Nvidia to stack up DRAM on future 'Volta' GPUs
Over 1TB/sec of memory bandwidth can definitely play Crysis
GTC 2013 Nvidia wants to own an ever-increasing part of the computing racket and will be adding 3D memory stacking to its future graphics processors to make them more power-efficient and to boost their performance.
Jen-Hsun Huang, co-founder and CEO at Nvidia, outlined the company's plans to used stacked DRAM on future graphics chips during his opening keynote at the GPU Technology Conference in San Jose on Tuesday. As he sometimes does, and unexpectedly to his public relations team, Huang whipped out a product roadmap that pushed the GPUs out one more exit on the highway to GPU computing.
Nvidia is pushing up the performance curve with its Maxwell and Volta GPU chips
The future Volta GPU is named after Alessandro Volta, the Italian physicist who invented the battery two centuries ago. "I love that name Volta because it would suggest that it will be even more energy efficient," explained Huang.
Huang cleverly did not put a launch date on the Volta GPU, but if it is drawn to scale, then we should see it around 2016 or so. Huang did not provide a lot of detail on the future GPU chip, but did toss out a few tidbits to the assembled multitudes in San Jose and those watching from the web.
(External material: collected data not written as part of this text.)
Predictions of a model fitted to DFT for possibly hypothetical materials.

formula; symmetry; method; remark; predicted Eg [eV]
Cs2BeSnGeSe5; P-1; ML-r2SCAN; -; 1.9
Ba7GeTa16O48; P-31m; ML-r2SCANh; -; 4.5
FeRhO3; R3m; ML-r2SCAN+U; -; 1.2
C18H17FN2O; P-1; ML-r2SCAN+rVV10; -; 3.0
CuAg2Al6; Immm; ML-r2SCAN; -; 0.0
Cu5Ge4Pd40Au6; P4mm; ML-r2SCAN; -; 0.0
Ca2Ir2Ga3In; P21/m; ML-r2SCAN; -; 0.0
Ba4Sr3IClF12; P-6; ML-r2SCAN; -; 5.4
Cs3AsBr6NCl3; P21/c; ML-r2SCAN+rVV10; -; 1.9
Y8Zr6Al7NiPb4; I4/mmm; ML-r2SCAN; -; 0.0
NaInSb3P; Pnma; ML-r2SCAN; -; 0.6
Pr3MnBi5; P63/mcm; ML-r2SCAN+rVV10; 4f levels left out; 0.0
Al32O47; C2; ML-r2SCAN; -; 4.5
CaBiMn3AlO7; P31c; ML-r2SCAN+U; -; 1.8
Ag3Ge6As; P2/m; ML-r2SCAN; -; 0.0
YCrNbO7; R-3; ML-r2SCAN+rVV10; -; 2.7
ScAg2; Imma; ML-r2SCAN; -; 0.0
Ca4La; R-3m; ML-r2SCAN; -; 0.0
C18H20MgN6O8; P-1; ML-r2SCAN+rVV10; -; 2.9
OsPd16Pt15; Cm; ML-r2SCAN; -; 0.0
NiTaN2; P63/mmc; ML-r2SCAN; -; 0.0
La10AlZnTc2Ru2; P4mm; ML-r2SCAN; -; 0.0
Cs2SrGeO4; P21/c; ML-r2SCAN; -; 4.1
ordered HoAl0.5Ga0.5; R-3; ML-r2SCAN; 4f levels left out; 0.0
Mg4Pd5In; P4/mmm; ML-r2SCAN; -; 0.0
La2ScNb2PtN3; Pmc21; ML-r2SCAN; -; 0.0
Li2GdOsO6; I-4m2; ML-r2SCAN; -; 0.0
Tl3AsI6; C2; ML-r2SCAN+rVV10; -; 1.7
C14H14BrNO; P-1; ML-r2SCAN+rVV10; -; 3.1
Na3Mo2O8; C2/c; ML-r2SCAN+U; -; 2.0
BaTe2Al2; P4/nmm; ML-r2SCAN; -; 0.0
LiY3As2Te2; P-4m2; ML-r2SCAN+rVV10; -; 0.3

A number of different vendors are working on 3D stacked memory, with Micron Technology, Intel, and IBM partnering on one effort  to stack up DRAM for commercialization in the next few years and a bunch of other efforts underway  to try to figure out how to stack up CPUs and memory.
"Volta is going to solve one of the biggest issues with GPUs today, which is access to memory bandwidth," explained Huang. "The memory bandwidth on a GPU is already several times that of a CPU, but we never seem to have enough."
So with Volta, Nvidia is going to get the memory closer to the GPU so signals do not have to come out of the GPU, onto a circuit board, and into the GDDR memory. This current approach takes more power (you have to pump up the signal to make it travel over the board), introduces latencies, decreases bandwidth.
GDDR graphics memory currently wraps around the "Kepler" line of GPUs like so:
The layout of the Kepler GPU card wraps the memory around the GPU socket
Here is what the layout of the future Volta GPU chip looked like in Huang's presentation:
Nvidia is stacking DRAM next to the GPU with its future Volta graphics chip
It doesn't look like Nvidia is going all the way and stacking memory chips and wiring them up directly on top of the future GPU processor. Rather, Huang said that Nvidia will be putting the stacked DRAM and the GPUs onto the same silicon substrate and inside of the same packaging before it welds that package to a peripheral card.
He said the arrangement would look something like what was in the image above, and roughly to scale, which should mean six stacked DRAM units plus a GPU in a chip package sharing a substrate. Huang said that the future Volta GPUs would have an aggregate of 1TB/sec (that's bytes, not bits) of bandwidth into and out of the stacked DRAM, and added that this would be enough to pump an entire Blu-Ray DVD through the memory in 1/50th of a second.
It is not clear what other innovations will be in the future Volta GPU chips, but there will no doubt be many improvements with the CUDA cores as has been the case with the "Tesla," "Fermi," and Kepler generations of GPU chips.
The Tesla chips were glorified GPU graphics chips with the CUDA programming environment added and visualization taken away; the Fermi chips added 64-bit floating point processing to the CUDA cores and as well as error scrubbing on the GDDR memory.
The future "Maxwell" GPU, which looks like it will come out around late 2013 or early 2014 if this roadmap is to scale, has its own memory enhancement, which is called unified virtual memory. Simply put, unified virtual memory will let the CPU to which a GPU is attached see into and address the GDDR memory on the GPU card and conversely will allow for the GPU to see into the DDR main memory that is attached to the CPU in a system.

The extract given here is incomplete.